Some of you may remember my excitement last Autumn when I retrained as a professional curtain-maker. I shared my fabrics, my new skills and my samples with you all and, along with them my hopes and dreams for the future. And then it all went quiet. The blog returned to its more usual themes of cats and gardening, and it was almost as if I had never done the course. Or at least, that is how it may have appeared.
The truth was that I have been practising in the background, although probably not as much as I should have and, beyond that, I had a huge “what am I doing” panic. D and I talked about “the company”, almost as if it existed but I put off actually doing anything about it for some time, focusing on home and garden for a while, until I felt a bit braver.
Happily, before panic set in, I had signed up to attend my first trade fair in April, thinking at the time that I would be up and running by then. The company may not have come into being, but April arrived anyway and, before I knew it, I was on a train on my way to stay with a friend in Worcester, so that I could attend the fair in Cheltenham.
And boy, am I glad I went. Firstly, it was great to see my friend settled in a new home (and her curtains, I am happy to report, are very well-made!) Her partner offered me some sound business advice too and, with that echoing in my head, I set out for the fair feeling less apprehensive than I had expected.
With over 80 stalls, all aiming their services at interiors-industry professionals, it was totally overwhelming. So overwhelming, I failed magnificently as a blogger and didn’t take any photos at all. Fortunately, the organisers, the Curtain, Blind and Furnishing Makers Friendly Forum (or CABMFF for short) took loads and put them on their Facebook page, so feel free to have a look at the link if you are interested. Everywhere I looked, there were fabrics, curtain poles, gadgets that I had never dreamed existed and so much more. It took a while to pluck up the courage to talk to any of the stall-holders. I felt I had “Not a real curtain-maker” stamped on my forehead. Everyone seemed to have specific questions for them such as things they were seeking for clients, and I didn’t know where to begin.
In the end, I approached a haberdashery supplier and asked for a catalogue. I was totally honest about just starting out and that I had come mainly to get a feel for these events and they couldn’t have been more encouraging or supportive. Of course, they are hoping I will be a new customer for them but even so, I felt bolder. So I moved on and started talking to others, collecting contacts and information as I went. My leaflet collection grew and so did my courage. I sat in on a talk and raised my hand when she asked if there were any curtain-makers there. That felt strange but very exciting too. Everyone I spoke to treated me as someone who belonged in the industry and, by the end of the day, I felt like it was true.
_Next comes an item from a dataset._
Relaxed crystal structures

SrCr3Si (R-3m), relaxed in r2SCAN:
{"group": "R-3m", "cell": {"a": 4.08, "c": 167.023}, "sites": [["Sr", "6c", 0, 0, 0.0323], ["Sr", "6c", 0, 0, 0.2794], ["Sr", "6c", 0, 0, 0.3441], ["Sr", "6c", 0, 0, 0.4099], ["Cr", "6c", 0, 0, 0.0937], ["Cr", "6c", 0, 0, 0.1083], ["Cr", "6c", 0, 0, 0.123], ["Cr", "6c", 0, 0, 0.1694], ["Cr", "6c", 0, 0, 0.1845], ["Cr", "6c", 0, 0, 0.2001], ["Cr", "6c", 0, 0, 0.2149], ["Cr", "6c", 0, 0, 0.2295], ["Cr", "6c", 0, 0, 0.4312], ["Cr", "6c", 0, 0, 0.4617], ["Cr", "6c", 0, 0, 0.4769], ["Cr", "6c", 0, 0, 0.4926], ["Si", "6c", 0, 0, 0.1378], ["Si", "6c", 0, 0, 0.1545], ["Si", "6c", 0, 0, 0.2446], ["Si", "6c", 0, 0, 0.4467]]}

I was no longer playing at this – I am proud to say that I am a (very new) professional curtain-maker.
At least as fascinating as the stalls were the conversations I heard around me. Phrases like “This fabric was £150 a metre – I had to get it right”, “And I told her, this is my business not a hobby, you know” offered tantalising glimpses of the challenges I have ahead. The best story for me, as a Lancashire lass now living in Yorkshire, was the chap who had been asked at interview in a Yorkshire firm about his Lancashire origins. He got the job, though, so I presume it all worked out OK.
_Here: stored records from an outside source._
Relaxed structures: Fm-3m MgO(100) on P4mm PbTiO3(210)

4 cells of MgO(100) on 1 of PbTiO3(210), with [001] along [001]; the film is strained by +4.1% and −1.2% in the plane and −0.5% along its normal. The learned potential PET-MAD placed the film on the substrate, for up to three pairs of terminations. DFT then relaxed up to 6 Å on each side of the interface, with the rest of the substrate held and the rest of the film rigid, and the same atoms of each slab alone.

The strained slab of Fm-3m MgO(100) alone (36 Mg and 36 O atoms), relaxed in r2SCAN+rVV10:
72
Lattice="4.1329 0 0 0 8.7102 0 0 0 30.24" pbc="T T F"
O 0.326 0.932 6.756
Mg 2.393 0.932 6.799
Mg 0.326 3.11 6.799
O 2.393 3.11 6.756
O 0.326 5.287 6.756
Mg 2.393 5.287 6.799
Mg 0.326 7.465 6.799
O 2.393 7.465 6.756
Mg 0.326 0.932 8.862
O 2.393 0.932 8.87
O 0.326 3.11 8.87
Mg 2.393 3.11 8.862
Mg 0.326 5.287 8.862
O 2.393 5.287 8.87
O 0.326 7.465 8.87
Mg 2.393 7.465 8.862
O 0.326 0.932 10.952
Mg 2.393 0.932 10.953
Mg 0.326 3.11 10.953
O 2.393 3.11 10.952
O 0.326 5.287 10.952
Mg 2.393 5.287 10.953
Mg 0.326 7.465 10.953
O 2.393 7.465 10.952
Mg 0.326 0.933 13.038
O 2.393 0.933 13.038
O 0.326 3.11 13.038
Mg 2.393 3.11 13.038
Mg 0.326 5.288 13.038
O 2.393 5.288 13.038
O 0.326 7.465 13.038
Mg 2.393 7.465 13.038
O 0.326 0.933 15.12
Mg 2.393 0.933 15.12
Mg 0.326 3.11 15.12
O 2.393 3.11 15.12
O 0.326 5.288 15.12
Mg 2.393 5.288 15.12
Mg 0.326 7.465 15.12
O 2.393 7.465 15.12
Mg 0.326 0.933 17.203
O 2.393 0.933 17.203
O 0.326 3.11 17.203
Mg 2.393 3.11 17.203
Mg 0.326 5.288 17.203
O 2.393 5.288 17.203
O 0.326 7.465 17.203
Mg 2.393 7.465 17.203
O 0.325 0.931 19.272
Mg 2.392 0.932 19.288
Mg 0.325 3.109 19.288
O 2.392 3.108 19.272
O 0.325 5.286 19.272
Mg 2.392 5.287 19.288
Mg 0.325 7.464 19.288
O 2.392 7.464 19.272
Mg 0.325 0.933 21.37
O 2.391 0.929 21.351
O 0.324 3.107 21.351
Mg 2.391 3.111 21.37
Mg 0.325 5.288 21.37
O 2.391 5.284 21.351
O 0.324 7.462 21.351
Mg 2.391 7.466 21.37
Mg 2.392 0.93 23.443
Mg 0.325 3.107 23.443
Mg 2.392 5.285 23.443
Mg 0.325 7.463 23.443
O 0.326 0.929 23.464
O 2.392 3.107 23.464
O 0.326 5.284 23.464
O 2.392 7.462 23.464

The interface (36 Mg, 69 O, 11 Pb and 11 Ti atoms), relaxed in r2SCAN+rVV10:
127
Lattice="4.1329 0 0 0 8.7102 0 0 0 50.4" pbc="T T F"
O 0.549 2.516 6.541
O 2.388 7.176 6.934
Ti 2.258 2.722 6.998
Pb 0.102 8.415 7.585
O 2.443 4.346 7.672
O 2.506 1.66 8.419
Ti 2.212 6.16 8.377
O 0.398 6.185 8.577
Pb 0.036 3.622 9.53
O 2.563 7.834 9.472
O 0.466 0.871 10.234
Ti 2.231 0.823 10.275
O 2.557 5.187 10.293
O 2.568 2.607 11.11
Pb 0.001 6.95 11.102
O 2.542 0 12.013
O 0.443 4.355 12.013
Ti 2.231 4.355 12.013
Pb 0.016 1.742 12.884
O 2.542 6.097 12.884
O 2.542 3.484 13.755
O 0.443 7.839 13.755
Ti 2.231 7.839 13.755
O 2.542 0.871 14.626
Pb 0.016 5.226 14.626
O 0.443 2.613 15.497
Ti 2.231 2.613 15.497
O 2.542 6.968 15.497
Pb 0.016 0 16.368
O 2.542 4.355 16.368
O 2.542 1.742 17.239
O 0.443 6.097 17.239
Ti 2.231 6.097 17.239
Pb 0.016 3.484 18.11
O 2.542 7.839 18.11
O 0.443 0.871 18.981
Ti 2.231 0.871 18.981
O 2.542 5.226 18.981
Pb 0.041 6.937 19.819
O 2.554 2.626 19.858
O 2.587 0.07 20.707
O 0.448 4.329 20.734
Ti 2.21 4.342 20.75
O 2.558 6.082 21.531
Pb 4.098 1.757 21.56
O 0.465 7.886 22.323
Ti 2.277 7.764 22.391
O 2.481 3.433 22.537
O 2.538 0.884 23.492
Pb 3.984 5.22 23.587
O 2.597 7.037 24.045
Ti 2.198 2.682 24.34
Pb 0.264 8.626 24.638
O 0.401 2.422 24.669
O 2.423 4.335 24.988
O 2.352 2.211 26.805
Mg 0.28 2.469 26.901
Mg 2.349 4.68 26.953
O 0.264 0.131 27.147
O 0.287 4.6 27.124
Mg 2.334 0.144 27.224
Mg 0.28 6.684 27.237
O 2.344 6.772 27.177
O 0.28 2.372 29.113
Mg 2.346 2.392 29.139
Mg 0.274 0.222 29.223
O 2.34 0.23 29.23
Mg 0.281 4.518 29.164
O 2.348 4.517 29.171
Mg 2.345 6.696 29.236
O 0.278 6.73 29.256
O 0.278 0.21 31.292
Mg 2.344 0.208 31.292
Mg 0.28 2.378 31.271
O 2.346 2.376 31.268
O 0.28 4.532 31.277
Mg 2.347 4.531 31.274
Mg 0.279 6.717 31.297
O 2.346 6.72 31.297
Mg 0.28 0.192 33.371
O 2.346 0.192 33.371
O 0.28 2.369 33.371
Mg 2.346 2.369 33.371
Mg 0.28 4.547 33.371
O 2.346 4.547 33.371
O 0.28 6.724 33.371
Mg 2.346 6.724 33.371
O 0.28 0.192 35.453
Mg 2.346 0.192 35.453
Mg 0.28 2.369 35.453
O 2.346 2.369 35.453
O 0.28 4.547 35.453
Mg 2.346 4.547 35.453
Mg 0.28 6.724 35.453
O 2.346 6.724 35.453
Mg 0.28 0.192 37.536
O 2.346 0.192 37.536
O 0.28 2.369 37.536
Mg 2.346 2.369 37.536
Mg 0.28 4.547 37.536
O 2.346 4.547 37.536
O 0.28 6.724 37.536
Mg 2.346 6.724 37.536
O 0.278 0.19 39.605
Mg 2.345 0.191 39.621
Mg 0.279 2.368 39.621
O 2.345 2.367 39.605
O 0.278 4.545 39.605
Mg 2.345 4.546 39.621
Mg 0.279 6.723 39.621
O 2.345 6.723 39.605
Mg 0.278 0.192 41.703
O 2.344 0.188 41.685
O 0.278 2.366 41.685
Mg 2.345 2.369 41.703
Mg 0.278 4.547 41.703
O 2.344 4.543 41.685
O 0.278 6.721 41.685
Mg 2.345 6.725 41.703
O 0.279 0.188 43.797
Mg 2.345 0.189 43.776
Mg 0.279 2.366 43.776
O 2.345 2.365 43.797
O 0.279 4.543 43.797
Mg 2.345 4.544 43.776
Mg 0.279 6.721 43.776
O 2.345 6.721 43.797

I came home totally inspired. That week, we registered the company and I started work on business cards and the website. I still have a way to go, but I am aiming for a July launch, so watch this space!
Being surrounded by so much creativity had even more benefits. I had started to attend a craft and natter session at the village club at around the same time, and one of the ladies had shown me how to crochet. I am – sorry, I have to say this – hooked. I am feeling firmly back in touch with my creative, textile side and I am loving it.
I am writing this in the garden, finally enjoying some late evening sunshine and the results of our hard work on the lawn. Surrounded by beauty and all the love and support I could ever ask for, I am confident that my future will be an altogether more creative one.